[Task requirements]: In the entries below, which lines run from the one containing "When C8H18N2S4 (C2/m)" to the one containing "When Ni2Cu2LiLa (P-3m1)"? Copy exactly those lines, ends included, and no others.

[Extracted records]
InSc5 (Amm2, no. 38) by r²SCAN => plasma frequency ω_p 2.07 eV, rms electron group velocity at E_F 2.11 ×10⁵ m/s, ρ·λ 26.0 ×10⁻¹⁶ Ω m², plasma frequency along the direction where it is lowest 0.69 eV, ħω_p (max) 2.66 eV, ρλ along the most favorable axis 17.9 ×10⁻¹⁶ Ω m²
Pt2Ca8Sb (C2/m, no. 12) by r²SCAN => plasma frequency ω_p 2.14 eV, rms electron group velocity at E_F 3.21 ×10⁵ m/s, ρ·λ 37.3 ×10⁻¹⁶ Ω m², plasma frequency along the direction where it is lowest 1.85 eV, ħω_p (max) 2.37 eV, ρλ along the most favorable axis 30.0 ×10⁻¹⁶ Ω m²
TmPdSn (P-62m) by r²SCAN => plasma frequency ω_p 3.29 eV, rms electron group velocity at E_F 5.09 ×10⁵ m/s, ρ·λ 23.8 ×10⁻¹⁶ Ω m², plasma frequency along the direction where it is lowest 2.73 eV, ħω_p (max) 4.20 eV, ρλ along the most favorable axis 14.6 ×10⁻¹⁶ Ω m²
Au3CuSc4 (R-3m, no. 166) by r²SCAN => plasma frequency ω_p 4.66 eV, rms electron group velocity at E_F 5.08 ×10⁵ m/s, ρ·λ 11.9 ×10⁻¹⁶ Ω m², plasma frequency along the direction where it is lowest 4.46 eV, ħω_p (max) 4.76 eV, ρλ along the most favorable axis 11.6 ×10⁻¹⁶ Ω m²
Y3Pt8Au (R3m) by r²SCAN => plasma frequency ω_p 3.98 eV, rms electron group velocity at E_F 4.83 ×10⁵ m/s, ρ·λ 15.6 ×10⁻¹⁶ Ω m², plasma frequency along the direction where it is lowest 3.94 eV, ħω_p (max) 4.06 eV, ρλ along the most favorable axis 15.6 ×10⁻¹⁶ Ω m²
Zr5Mg3 (Pmm2, no. 25) by r²SCAN => plasma frequency ω_p 2.09 eV, rms electron group velocity at E_F 2.28 ×10⁵ m/s, ρ·λ 28.0 ×10⁻¹⁶ Ω m², plasma frequency along the direction where it is lowest 1.21 eV, ħω_p (max) 2.99 eV, ρλ along the most favorable axis 15.1 ×10⁻¹⁶ Ω m²
CaNiNb2N4 (Cmcm) by r²SCAN => plasma frequency ω_p 1.90 eV, rms electron group velocity at E_F 2.22 ×10⁵ m/s, ρ·λ 34.1 ×10⁻¹⁶ Ω m², plasma frequency along the direction where it is lowest 1.24 eV, ħω_p (max) 2.24 eV, ρλ along the most favorable axis 23.3 ×10⁻¹⁶ Ω m²
ordered Hf0.5Ti2.5Zn2 (P4/mmm, no. 123) by r²SCAN => plasma frequency ω_p 2.32 eV, rms electron group velocity at E_F 2.43 ×10⁵ m/s, ρ·λ 25.1 ×10⁻¹⁶ Ω m², plasma frequency along the direction where it is lowest 0.93 eV, ħω_p (max) 2.76 eV, ρλ along the most favorable axis 18.2 ×10⁻¹⁶ Ω m²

Experimentally, C2H3N (Cmc21) has a volume of 10.74 Å³/atom (206 K, diffraction). We ran r²SCAN+D3(BJ) on β-acetonitrile (C2H3N) and found that its atomic volume is 9.5 Å3/atom.
When CuNiPdY3Si3 (P-6) (-1.2% (0001) biaxial strain) is calculated with PBEsol, the atomic volume is 17.0 Å3/atom.
When KTlCdZrS4 (I222) is calculated with HSE06, the atomic volume is 26.3 Å3/atom.
We ran HSE06 on Cu2HgSiSeS2Te (Cm) and found that its atomic volume is 22.5 Å3/atom.
We ran r²SCAN on Nd2MnReSn2 (P-4m2) (remark: doubtful) and found that its atomic volume is 24.6 Å3/atom.
When GeBiSe3 (R-3) is calculated with r²SCAN+D3(BJ), the atomic volume is 27.8 Å3/atom.
We ran r²SCAN on NbCaNO2 (I4/mcm) and found that its atomic volume is 12.2 Å3/atom.
When C8H18N2S4 (C2/m) is calculated with rVV10, the atomic volume is 10.8 Å3/atom.
When AuMgBa (P-62m) (uniaxial strain ε = -1.5% along [11-20]) is calculated with r²SCAN, the atomic volume is 29.8 Å3/atom.
We ran PET-MAD-S 1.6 (machine-learned potential) on AlAuZr (Pnma) and found that its atomic volume is 18.3 Å3/atom.
When Ni2Cu2LiLa (P-3m1) is calculated with N12, the atomic volume is 15.4 Å3/atom.
We ran PET-OMat-S (machine-learned potential) on IrSiP (Pmn21) (+0.75% (010) biaxial strain) and found that its atomic volume is 15.5 Å3/atom.
In the lab, unstrained Sn2Ir (Fm-3m) shows a volume of 21.22 Å³/atom (diffraction). When Sn2Ir (Fm-3m) (+0.8% (001) biaxial strain) is calculated with BLYP, the atomic volume is 24.0 Å3/atom.
When PdAg6 (R-3) is calculated with EAM (force field), the atomic volume is 16.7 Å3/atom.
We ran MACE-MPA-0+D3(BJ) (machine-learned potential) on silane (C2/c) (at p = 8 GPa) and found that its atomic volume is 8.2 Å3/atom.
When MgPt8 (I4/mmm) is calculated with GFN1-xTB (tight binding), the atomic volume is 16.0 Å3/atom.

First-principles data

When tetragonal ScIrSn4 (#140) is calculated with r²SCAN, the E_form is -0.32 eV atom⁻¹. When hexagonal ordered Sr0.5Ca0.5Cu (#186) is calculated with r²SCAN, from the optical spectrum, the ħω_p (Drude) is 4.25 eV. When orthorhombic Sc2TiPt3 (#71) is calculated with PBEsol, the theoretical density is 11.63 g cm⁻³ and the total density of states (TDOS) at EF is 0.49 per eV per atom. We ran r²SCAN on LuZn2Al (Fm-3m) and found that its resistivity ρ at 300 K is 18.0 μΩ cm. We ran r²SCAN on Tl3V5O14 (P31m) and found that its E_form is -2.24 eV atom⁻¹. We ran r²SCAN, of the electrons alone, at long wavelengths on orthorhombic CsKWO4 (#63) and found that its real part of the refractive index is 1.586 and its Δn is 0.009. We ran r²SCAN on tetragonal Rb3AuSiF6 (#127) and found that its theoretical density is 4.32 g cm⁻³, its ΔE vs. competing phases is 129 meV atom⁻¹ and its cohesion energy is 4.19 eV atom⁻¹. When tetragonal Cs2RhH5 (#123) is calculated with r²SCAN, the theoretical density is 3.86 g cm⁻³, the ΔE vs. competing phases is 89 meV atom⁻¹ and the cohesion energy is 2.59 eV atom⁻¹. We ran isotropic Eliashberg theory in r²SCAN on orthorhombic LaPt (#63) and found that its superconducting transition temperature from isotropic Eliashberg theory is 0.4 K. When LiAlAs2O7 (C2) is calculated with HSE06, the computed band gap is 5.63 eV. When tetragonal BeInAlTe4 (#82) is calculated with HSE06, the computed minimum direct energy gap is 1.92 eV. When monoclinic BiTaO4 (#15) is calculated with PBEsol (remark: without LO-TO splitting), the highest Γ-point phonon frequency is 748 cm^-1.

Calculated properties

orthorhombic In4NP3 (space group Amm2) was studied in r2SCAN meta-GGA, where its density equals 5.118 g/cm³, its mean distance to the nearest neighbour equals 2.370 Å, its lattice constant a equals 4.011 Å, its lattice constant b equals 8.062 Å, its lattice constant c equals 11.36 Å and its mean distance from the In site to its first shell of neighbours equals 2.425 Å. orthorhombic TaRhAl (space group Imma) was studied in GGA-PBEsol, where its elastic Debye temperature equals 394.8 K. Within r2SCAN meta-GGA, tetragonal Mg2AgPtSb2 (space group P-4m2) is found to have a density of 7.558 g/cm³, a mean distance to the nearest neighbour of 2.734 Å, a mean distance from Pt to its 8 nearest neighbours of 2.725 Å and a mean distance from Ag to its 8 nearest neighbours of 2.815 Å. CsAuZnTe2 (space group Cmme) was studied in GGA-PBEsol, where its transverse speed of sound in a polycrystal equals 0.875 km/s and its elastic Debye temperature equals 91.37 K. In2GaAl2P5 (space group I-4m2) (+0.75% shear strain between [110] and [001]) was studied in HSE06 hybrid DFT, where its calculated band gap equals 2.21 eV. trigonal SbS (space group P-3m1) (+0.75% shear strain between [11-20] and [0001]) was studied in r2SCAN+D3(BJ), where its mean distance to the nearest neighbour equals 2.731 Å, its shortest distance from Sb to its first shell of neighbours equals 2.665 Å and its longest distance from Sb to its first shell of neighbours equals 2.901 Å. Within r2SCAN meta-GGA, cubic Ca6HfSe2S6 (space group Fm-3m) is found to have a density of 3.406 g/cm³, a mean distance to the nearest neighbour of 2.735 Å, a lattice constant a of 11.45 Å, a mean distance from S to its 5 nearest neighbours of 2.818 Å and a mean distance from Se to its 5 nearest neighbours of 2.862 Å. calcite CaCO3 (space group R-3c) was studied in r2SCAN meta-GGA, where its lattice constant a equals 5.021 Å, its lattice constant c equals 16.96 Å, its density equals 2.693 g/cm³, its mean distance to the nearest neighbour equals 1.506 Å, its shortest distance from C to its first shell of neighbours equals 1.291 Å and its longest distance from C to its first shell of neighbours equals 1.291 Å. In the lab, it shows a = 4.99, c = 17.1 Å (calcite) and a density of 2.71 g/cm³ (trigonal (marble)).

[Problem solution]:
When C8H18N2S4 (C2/m) is calculated with rVV10, the atomic volume is 10.8 Å3/atom.
When AuMgBa (P-62m) (uniaxial strain ε = -1.5% along [11-20]) is calculated with r²SCAN, the atomic volume is 29.8 Å3/atom.
We ran PET-MAD-S 1.6 (machine-learned potential) on AlAuZr (Pnma) and found that its atomic volume is 18.3 Å3/atom.
When Ni2Cu2LiLa (P-3m1) is calculated with N12, the atomic volume is 15.4 Å3/atom.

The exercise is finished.